• **Your instructions**
Scan the entries below for the word "functional" and copy every line in which it occurs.

---------- Data for this exercise

We ran SCAN on MoWSiGe3 (Amm2) (1 + 1 superlattice) and found that its density of states within about 0.4 eV of the Fermi level is 0.167 states/eV per atom.
We ran SevenNet-0+D3(BJ) (machine-learned potential) on GaAgSeS (#25) (3:3 superlattice) and found that its volume is 22.8 Å³/atom.
When A15 AuTa3 is calculated with DFT (PBEsol), the formation energy is -0.07 eV/atom.
When LaCuAuGaGe (P-4m2) (2 + 2 superlattice) is calculated with DFT (PBEsol), the volume is 19.1 Å³/atom.
When TaNb2Si2 (P4/mbm) is calculated with TM (remark: doubtful: it includes the strain energy of another functional's geometry), the formation energy is -0.79 eV/atom.
We ran r2SCAN meta-GGA on NiCuO2 (#47) (1:1 superlattice) and found that its density is 6.255 g/cm³, its mean distance to the nearest neighbour is 1.877 Å, its lattice constant a is 2.750 Å, its lattice constant b is 2.956 Å, its lattice constant c is 5.037 Å and its mean distance from Cu to its 4 nearest neighbours is 1.954 Å.
When Ni2MnHf2 (#71) is calculated with DFT (PBEsol), the density of states within about 0.4 eV of the Fermi level is 1.060 states/eV per atom, the spin polarisation near the Fermi level is -6.66 % and the largest spin moment on one atom is 2.404 μB.
We ran HSE06 hybrid DFT on Mo2NbZrGe2 (#31) and found that its formation energy is -0.52 eV/atom.
When AlTiW2Ta4 (#123) (1:1 superlattice) is calculated with r2SCAN meta-GGA, the density is 14.25 g/cm³, the mean distance to the nearest neighbour is 2.789 Å, the lattice constant a is 3.288 Å, the lattice constant c is 12.57 Å, the mean distance from Al to its 14 nearest neighbours is 2.969 Å and the mean distance from Ti to its 14 nearest neighbours is 3.045 Å.
We ran r2SCAN meta-GGA on Al6RuFeLa2 (#123) (2:2 superlattice) and found that its formation energy is -0.45 eV/atom.
When Co2Ir4FeMn (#47) (1:1 superlattice) is calculated with HISS, the magnetic moment is 1.30 μB/atom.
When Cd2Zn2S2SeTe (#5) (1:1 superlattice) is calculated with r2SCAN meta-GGA, the onset of strong absorption (10 per μm) is 3.003 eV, the reflectance at 589 nm is 21.51 %, the refractive index at 589 nm is 2.716, the extinction coefficient at 589 nm is 0.182, the refractive index at 193 nm is 2.008 and the extinction coefficient at 193 nm is 1.909.
We ran HISS on Zn2Sn2Ge2P2BiAs (#1) (1:1 superlattice) (remark: doubtful) and found that its calculated band gap is 0.46 eV.
When PdNiB (#127) (1:1 superlattice) is calculated with r²SCAN+rVV10, the volume is 10.1 Å³/atom.
We ran PET-OMat-S (machine-learned potential) on Mn2HfAsP (#123) (1:1 superlattice) and found that its volume is 14.1 Å³/atom.
When RbScSeS (Pc) (2 + 2 superlattice) is calculated with HSE06 hybrid DFT, the formation energy is -1.85 eV/atom.
We ran OFR2 on CuAl2Ru2 (P2/c) (2 + 2 superlattice) and found that its density of states within about 0.4 eV of the Fermi level is 0.651 states/eV per atom.
When YMg5 (#65) is calculated with r²SCAN+rVV10 (remark: doubtful: it includes the strain energy of another functional's geometry), the formation energy is -0.05 eV/atom.
When PtPd2Yb (#123) is calculated with SCAN, the volume is 15.9 Å³/atom.
When AuAgLi4Sb2 (#115) (1:1 superlattice) is calculated with r2SCAN meta-GGA, the formation energy is -0.56 eV/atom.
We ran PET-OMAD-S (machine-learned potential) on WBC (#10) (1:1 superlattice) and found that its bulk modulus is 361 GPa.
When Mg4La6GaSn (Cmmm) (2 + 2 superlattice) is calculated with DFT (PBEsol), the density of states within about 0.4 eV of the Fermi level is 0.886 states/eV per atom.
When NiZrGe (#62) is calculated with HSE06 hybrid DFT, the volume is 15.5 Å³/atom.
We ran DFT (PBEsol) on Ba2La4FeCo (R3m) (1 + 1 superlattice) and found that its density of states within about 0.4 eV of the Fermi level is 1.127 states/eV per atom.
We ran r2SCAN meta-GGA on CoNiAu2Cu2In2 (Pmmm) (2 + 2 superlattice) (remark: not the ground state) and found that its magnetic moment is 0.23 μB/atom.
We ran r2SCAN meta-GGA on TiWTa2 (#123) and found that its formation energy is 0.01 eV/atom.
We ran PET-OMAD-S (machine-learned potential) on InTiCu6 (#25) (1:1 superlattice) and found that its elastic Debye temperature is 303.4 K.
We ran HSE06+D3 on Ga4TeSeS2 (#156) (3:3 superlattice) and found that its volume is 24.9 Å³/atom.
When Ni2Al3 (I4/mmm) is calculated with HSE06 hybrid DFT, the volume is 12.5 Å³/atom.
When MgHfZr (P21/m) (2 + 2 superlattice) is calculated with PET-MAD-S 1.6 (machine-learned potential), the shear modulus (Hill average) is 30.04 GPa, the Young's modulus (Hill average) is 78.00 GPa, the Poisson's ratio (Hill average) is 0.298, the longitudinal speed of sound in a polycrystal is 3.847 km/s, the transverse speed of sound in a polycrystal is 2.063 km/s and the elastic Debye temperature is 241.0 K.
We ran DFT (PBEsol) on cubic calcium metagermanate perovskite and found that its formation energy is -2.29 eV/atom. In the lab, CaGeO3 (P-1) shows a formation enthalpy of -1280 kJ/mol (298 K, thermochemical tables).
We ran vdW-DF-cx on Sn2Zr2S5Se2Te (#156) (2:2 superlattice) and found that its density of states within about 0.4 eV of the Fermi level is 0.182 states/eV per atom.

--------------------

• **Expected output**
When TaNb2Si2 (P4/mbm) is calculated with TM (remark: doubtful: it includes the strain energy of another functional's geometry), the formation energy is -0.79 eV/atom.
When YMg5 (#65) is calculated with r²SCAN+rVV10 (remark: doubtful: it includes the strain energy of another functional's geometry), the formation energy is -0.05 eV/atom.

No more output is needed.